An unexpected holiday

There are a lot of holidays in Austria, but since the UN celebrates a slightly odd combination of Christian, Muslim and Austrian holidays, we have a really hard time keeping track of the local ones.  Some mornings, we venture outdoors only to discover that Vienna is like a ghost town — shops closed, sidewalks nearly deserted, lots of open spaces on the trains and buses — even though it’s a weekday and a work day for Dan.

Having the boys in school hasn’t helped us learn the holidays much.  The school is open many (but not all) of the days when the shops are closed, and the school doesn’t provide any kind of an official calendar of the school year (even though we’ve asked).  We’ve learned to read the notices at the school very carefully.  But sometimes we still miss that a holiday — not just at the shops, but one from school — is coming up.

For example, even though this is our third November here, we didn’t realize that November 1 is one of those “big” holidays in Austria.  One of those days where the shops are closed, and so are the schools.  There were no signs, no notices, at the school.  I had this vague thought that November 1 is a big day in the church, and I noticed, last Thursday (October 31), that several shops had signs up saying that they would be closed on Friday.  It wasn’t until nearly 10:00 that night, after trick-or-treating that my brain connected the dots and it truly occurred to me that the school might be closed Friday.  We texted another parent, who (thankfully) responded very promptly, and it turned out that indeed the schools would be closed Friday.  No school.  A surprise holiday for the boys.

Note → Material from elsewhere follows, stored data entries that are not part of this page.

{"formula": "cubic CdS(100)/GaAs(100) interface, lattice match 2", "xc": "r2SCAN+rVV10", "remark": "this method missed its lab check", "conduction band offset ΔEc (positive if lower in GaAs) [eV]": -0.40}
{"formula": "P6/mmm TiB2(10-12) on I4/mmm K2HgO2(001)", "xc": "r2SCAN+rVV10", "minimum atom–atom distance between film and substrate [Å]": 1.88, "interface dipole potential [eV]": 1.89}
{"formula": "baddeleyite-structured ZrO2(111)/Na(110) interface", "xc": "r2SCAN+rVV10", "remark": "this method failed a lab check: a work of adhesion's change between two substrates", "work of separation [J m⁻²]": 0.64, "work of adhesion (limited to the metal's work of cohesion) [J m⁻²]": 0.53, "equilibrium contact angle [°]": 0}
{"formula": "1L-PdSe2/1L-WSSe", "xc": "HSE06 with r2SCAN's spin-orbit shift", "calculated Eg(WSSe) [eV]": 1.904, "calculated Eg(PdSe2) [eV]": 2.252}
{"formula": "RuY electrode on amorphous Al2O3", "xc": "r2SCAN with HSE06 band edges", "remark": "a learned potential made the glass; doubtful", "φBp [eV]": 5.071}
{"formula": "P-6m2 WN(0001) on Pnma BaCO3(100)", "xc": "r2SCAN+rVV10", "remark": "this method failed a lab check: work of separation", "work of separation [J m⁻²]": 1.49}
{"formula": "amorphous Y0.8Ga0.2O1.5 deposited on 4H-SiC", "xc": "r2SCAN with hybrid band edges", "remark": "a learned potential made the glass; this method failed a lab check: barrier for electrons", "electron tunneling barrier [eV]": 0.037}
{"formula": "polar orthorhombic hafnia-structured ZrO2(110)/Pt(001) interface", "xc": "r2SCAN+rVV10", "metal–substrate distance [Å]": 2.08}
{"formula": "CaZn2As2(0001) on top of Sc2O2S(0001)", "xc": "r2SCAN+rVV10", "work of separation [J m⁻²]": 0.48, "minimum atom–atom distance between film and substrate [Å]": 2.29, "interface dipole potential [eV]": 0.77}
{"formula": "amorphous SiO2/largely crystalline HfO2 with a layer of Ti-Ce oxide containing 75% Ti and 25% Ce", "xc": "r²SCAN", "remark": "a learned potential made the glass", "ΔVt [V]": -0.278, "thickness increment Δt [Å]": 2.572, "per-cation energy referenced to the corresponding crystalline oxide [eV]": 0.247}
{"formula": "Mo(100)–PdSe2 monolayer interface", "xc": "r2SCAN+rVV10 with HSE06 band edges", "remark": "the sheet didn't stay whole; this method failed a lab check: a barrier's change between two contacts, against spectra", "φBn [eV]": 1.349, "φBp [eV]": 0.896}
{"formula": "NbSi2/4H-SiC(0001) stack", "xc": "r²SCAN", "γ_int [J m⁻²]": 2.56}
{"formula": "Ga2AsP(112) [zincblende (110)] on top of InGaP2(112) [zincblende (110)], lattice match 2", "xc": "r2SCAN+rVV10", "work of separation [J m⁻²]": 1.86, "d_min across the interface [Å]": 2.35, "interface dipole energy [eV]": 0.07}
{"formula": "Ti3Hf electrode on amorphous HfSiO4", "xc": "r²SCAN", "remark": "a learned potential made the glass; this method failed a lab check: effective work function on HfO₂", "effective work function (EWF) [eV]": 3.902}
{"formula": "SiO2(001) (I-42d) on top of Ni(100)", "xc": "r2SCAN+rVV10", "remark": "this method missed its lab check", "film electronic permittivity (out-of-plane)": 2.21}
{"formula": "Au3Cu on InGaAs2(001)", "xc": "r²SCAN", "γ_int [J m⁻²]": 0.56}
{"formula": "YSi/Si(001) stack, with segregated Pt", "xc": "r²SCAN", "γ_int [J m⁻²]": 0.35}
{"formula": "baddeleyite-structured ZrO2(001)/Zn(0001) interface", "xc": "r2SCAN+rVV10", "remark": "this method failed a lab check: a work of adhesion's change between two substrates", "work of separation [J m⁻²]": 0.64, "work of adhesion (limited to the metal's work of cohesion) [J m⁻²]": 0.64, "equilibrium contact angle [°]": 84}
{"formula": "AlAs/Zn0.75Mg0.25S0.1875Se0.8125 on Ge(110)", "xc": "HSE06 with spin–orbit coupling", "valence band offset ΔEv (positive if lower in Zn0.75Mg0.25S0.1875Se0.8125) [eV]": 0.864, "calculated Eg(AlAs) [eV]": 1.967, "calculated Eg(Zn0.75Mg0.25S0.1875Se0.8125) [eV]": 2.679}
{"formula": "PtTe2(0001) on top of MgAl2C2(0001)", "xc": "r2SCAN+rVV10", "remark": "this method failed a lab check: work of separation", "work of separation [J m⁻²]": 0.54}
{"formula": "crystalline Ti3Mo electrode on amorphous ZrO2, with 7 O/nm² at the interface", "xc": "r²SCAN", "remark": "a learned potential made the glass", "work function Φ of the detached electrode [eV]": 4.271, "unrelaxed interfacial separation energy per unit area [J m⁻²]": 3.032}
{"formula": "SrZrO3", "sg": "Pnma", "xc": "r²SCAN", "remark": "a coarse k-mesh leaves it low", "high-frequency permittivity ε∞": 4.2}
{"formula": "Si0.3125Ge0.6875/Si0.5Ge0.5, coherently strained to (001)-oriented Si0.5Ge0.5", "xc": "HSE06 with spin–orbit coupling", "conduction band offset ΔEc (positive if lower in Si0.3125Ge0.6875) [eV]": -0.121, "valence band offset ΔEv (positive if lower in Si0.5Ge0.5) [eV]": 0.197, "calculated Eg(Si0.3125Ge0.6875) [eV]": 0.892, "calculated Eg(Si0.5Ge0.5) [eV]": 0.968}
{"formula": "amorphous Si0.6B0.4O0.72N0.72 deposited on 4H-SiC", "xc": "r2SCAN with hybrid band edges", "remark": "a learned potential made the glass", "hole tunneling barrier [eV]": 0.608}
{"formula": "BaTe3(100) on top of NbBO4(110)", "xc": "r2SCAN+rVV10", "work of separation [J m⁻²]": 0.60, "minimum atom–atom distance between film and substrate [Å]": 2.58, "interface dipole potential [eV]": -0.81}
{"formula": "K0.5Na0.5NbO3/La0.5Y0.5ScO3 on K0.5Na0.5NbO3(001)", "xc": "a dielectric-dependent hybrid with spin–orbit coupling", "valence band offset ΔEv (positive if lower in La0.5Y0.5ScO3) [eV]": 0.067, "calculated Eg(K0.5Na0.5NbO3) [eV]": 3.067, "calculated Eg(La0.5Y0.5ScO3) [eV]": 6.356}
{"formula": "EuSi2/β-Ga2O3(100) stack", "xc": "r2SCAN with HSE06 band edges", "remark": "this method failed its lab check", "φBn [eV]": 0.08, "φBp [eV]": 4.11}
{"formula": "K(110) on top of Dy2O3(110)", "xc": "r2SCAN+rVV10", "remark": "this method failed a lab check: work of separation", "work of separation [J m⁻²]": 0.61}
{"formula": "Co in place of Ni at the interface of NiSi2(110) on Si(110)", "case": "1.59×10¹⁴ per cm²", "xc": "r²SCAN", "remark": "an idealized interface; this method failed its lab check", "Schottky barrier height for electrons [eV]": 0.34, "p-type Schottky barrier height [eV]": 0.44}
{"formula": "Ta2Co/4H-SiC(000-1) stack", "xc": "r²SCAN", "γ_int [J m⁻²]": 1.65}
{"formula": "In0.4375Al0.3125Ga0.25P/In0.125Al0.875P, coherently strained to (001)-oriented In0.25Ga0.75P", "xc": "HSE06 with spin–orbit coupling", "conduction band offset ΔEc (positive if lower in In0.4375Al0.3125Ga0.25P) [eV]": -0.323, "valence band offset ΔEv (positive if lower in In0.125Al0.875P) [eV]": 0.358, "calculated Eg(In0.4375Al0.3125Ga0.25P) [eV]": 2.114, "calculated Eg(In0.125Al0.875P) [eV]": 2.149}
{"formula": "LaSb5O12(10-14)/rhombohedral GeTe(11-20) interface", "xc": "r2SCAN+rVV10 with HSE06 band edges", "valence band offset ΔEv (positive if lower in GeTe) [eV]": -3.55, "conduction band offset ΔEc (positive if lower in GeTe) [eV]": 0.45}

As much as it’s great to have an unexpected day with the boys at home (almost like getting a snow day!), my brain doesn’t switch gears well for last-minute things like that.  And, while it was an unexpected day off for the kids, Dan still had to work, so instead of feeling like I had a surprise holiday, I felt more like I had a surprise 11 hour day of intense work ahead of me.


But, I adjusted.  We spent the morning at the park and had a great day.  (Dan and I marvelled at the astonishing ability kids have to get up early on days off and sleep in when we have to be somewhere — even though they didn’t know they had the day off when they went to bed the night before, both boys were up before 6, when we’d been dragging them out of bed after 7 every other day last week!)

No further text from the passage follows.